--- Activity ---
Decide whether each statement agrees with the pollinator garden text, answering yes or no with the deciding words quoted exactly: 1. A pollinator garden requires a large yard. 2. Dill is named as a host plant for swallowtail butterfly caterpillars. 3. Butterfly bush is recommended for planting.

--- Selected text ---
***

Gardens to attract bees, butterflies, and beneficial insects
- Eco-region variation in Maryland (mountain, Piedmont plateau, and coastal plain) should be considered when planting pollinator gardens.
- Pollinators need what every animal needs: food, shelter, water, a little bit of space to call their own, and a place to raise a family. Nature usually provides all that pollinators need; we just need to stay out of the way and resist disturbing their natural environment.
- Construct pollinator gardens with a variety of colors, shapes, and heights of plants and include plants that flower throughout the growing season to provide nectar and pollen.
- You don’t need a large yard or budget. Even a few plants will help. Share seeds and divided plants with gardening friends.
- Provide host plants (e.g., parsley, fennel, or dill for the caterpillars of swallowtail butterflies) in addition to nectar plants, and habitat for reproduction, life cycle completion, and winter shelter. Some pollinators and beneficial insects need the shelter provided by perennial plants growing in untilled areas, woody plant material such as unused firewood and dead branches, and undisturbed soil in areas that are not mowed or cultivated
- Avoid planting invasive species like butterfly bush. There are many alternatives like blazing star (Liatris spicata), New York ironweed (Vernonia noveboracensis), and butterfly weed (Asclepias tuberosa) to plant instead.

***

--- Listed records ---
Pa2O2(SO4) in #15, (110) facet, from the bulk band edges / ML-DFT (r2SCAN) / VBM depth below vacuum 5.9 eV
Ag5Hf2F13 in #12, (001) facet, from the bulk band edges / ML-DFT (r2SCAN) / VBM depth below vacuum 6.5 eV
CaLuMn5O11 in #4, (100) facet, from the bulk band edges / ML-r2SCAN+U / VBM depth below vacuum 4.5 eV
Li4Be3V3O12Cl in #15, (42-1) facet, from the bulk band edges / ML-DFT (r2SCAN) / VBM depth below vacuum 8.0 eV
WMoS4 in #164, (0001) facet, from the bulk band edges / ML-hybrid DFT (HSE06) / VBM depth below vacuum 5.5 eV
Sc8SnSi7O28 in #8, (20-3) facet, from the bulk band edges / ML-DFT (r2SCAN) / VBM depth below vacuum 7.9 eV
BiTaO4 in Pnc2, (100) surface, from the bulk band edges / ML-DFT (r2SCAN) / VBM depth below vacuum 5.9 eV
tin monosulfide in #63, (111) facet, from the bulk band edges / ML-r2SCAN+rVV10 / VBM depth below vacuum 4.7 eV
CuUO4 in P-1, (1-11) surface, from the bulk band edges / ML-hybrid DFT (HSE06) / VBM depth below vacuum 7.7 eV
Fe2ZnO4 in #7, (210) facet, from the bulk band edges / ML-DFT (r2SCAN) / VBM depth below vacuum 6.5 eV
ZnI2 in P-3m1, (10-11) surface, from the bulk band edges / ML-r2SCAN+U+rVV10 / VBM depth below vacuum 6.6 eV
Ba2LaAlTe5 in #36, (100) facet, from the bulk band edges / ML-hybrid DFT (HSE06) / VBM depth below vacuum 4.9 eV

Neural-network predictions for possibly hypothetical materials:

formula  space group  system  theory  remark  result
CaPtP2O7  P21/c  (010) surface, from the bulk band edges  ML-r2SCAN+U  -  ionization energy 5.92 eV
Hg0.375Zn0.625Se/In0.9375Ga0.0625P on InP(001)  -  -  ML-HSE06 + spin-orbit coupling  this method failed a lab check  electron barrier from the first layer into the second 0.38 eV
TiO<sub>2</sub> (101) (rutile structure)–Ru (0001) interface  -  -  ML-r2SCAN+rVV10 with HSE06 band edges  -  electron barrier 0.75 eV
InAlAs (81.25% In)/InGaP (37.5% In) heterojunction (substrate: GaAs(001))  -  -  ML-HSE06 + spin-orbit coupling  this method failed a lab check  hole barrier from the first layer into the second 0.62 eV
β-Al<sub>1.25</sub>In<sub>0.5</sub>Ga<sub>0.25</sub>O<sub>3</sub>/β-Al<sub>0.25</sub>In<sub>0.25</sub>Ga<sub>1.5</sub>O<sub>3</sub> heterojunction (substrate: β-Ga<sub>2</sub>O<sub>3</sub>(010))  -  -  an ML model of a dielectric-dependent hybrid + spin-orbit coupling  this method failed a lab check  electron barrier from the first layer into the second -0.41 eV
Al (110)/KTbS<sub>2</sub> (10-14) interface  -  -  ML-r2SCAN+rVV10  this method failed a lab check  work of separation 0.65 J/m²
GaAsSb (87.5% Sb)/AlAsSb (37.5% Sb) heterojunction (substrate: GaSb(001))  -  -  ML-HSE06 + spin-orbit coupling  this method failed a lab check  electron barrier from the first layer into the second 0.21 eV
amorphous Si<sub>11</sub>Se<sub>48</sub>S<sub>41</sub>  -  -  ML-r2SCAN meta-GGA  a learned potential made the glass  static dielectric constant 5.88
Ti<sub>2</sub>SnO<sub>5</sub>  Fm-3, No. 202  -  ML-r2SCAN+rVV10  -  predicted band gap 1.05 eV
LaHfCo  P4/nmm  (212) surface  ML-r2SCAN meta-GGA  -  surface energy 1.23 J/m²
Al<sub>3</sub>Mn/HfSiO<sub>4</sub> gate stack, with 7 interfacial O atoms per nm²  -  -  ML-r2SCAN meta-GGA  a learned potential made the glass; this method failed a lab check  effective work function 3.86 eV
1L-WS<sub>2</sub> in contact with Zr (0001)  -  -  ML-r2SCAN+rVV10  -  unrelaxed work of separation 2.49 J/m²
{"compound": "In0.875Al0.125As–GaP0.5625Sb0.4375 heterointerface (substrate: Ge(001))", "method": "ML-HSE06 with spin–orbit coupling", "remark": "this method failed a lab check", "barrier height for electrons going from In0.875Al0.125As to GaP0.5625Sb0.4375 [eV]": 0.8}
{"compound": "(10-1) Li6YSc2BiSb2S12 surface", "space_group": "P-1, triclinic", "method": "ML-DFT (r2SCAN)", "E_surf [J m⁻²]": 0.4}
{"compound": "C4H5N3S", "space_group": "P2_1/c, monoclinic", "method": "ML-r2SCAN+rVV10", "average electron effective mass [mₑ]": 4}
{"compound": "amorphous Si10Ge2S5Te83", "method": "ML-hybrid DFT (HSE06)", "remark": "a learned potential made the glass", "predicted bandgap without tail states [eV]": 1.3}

***

--- Response to the task ---
1. No: "You don’t need a large yard or budget."
2. Yes: "parsley, fennel, or dill for the caterpillars of swallowtail butterflies"
3. No: "Avoid planting invasive species like butterfly bush."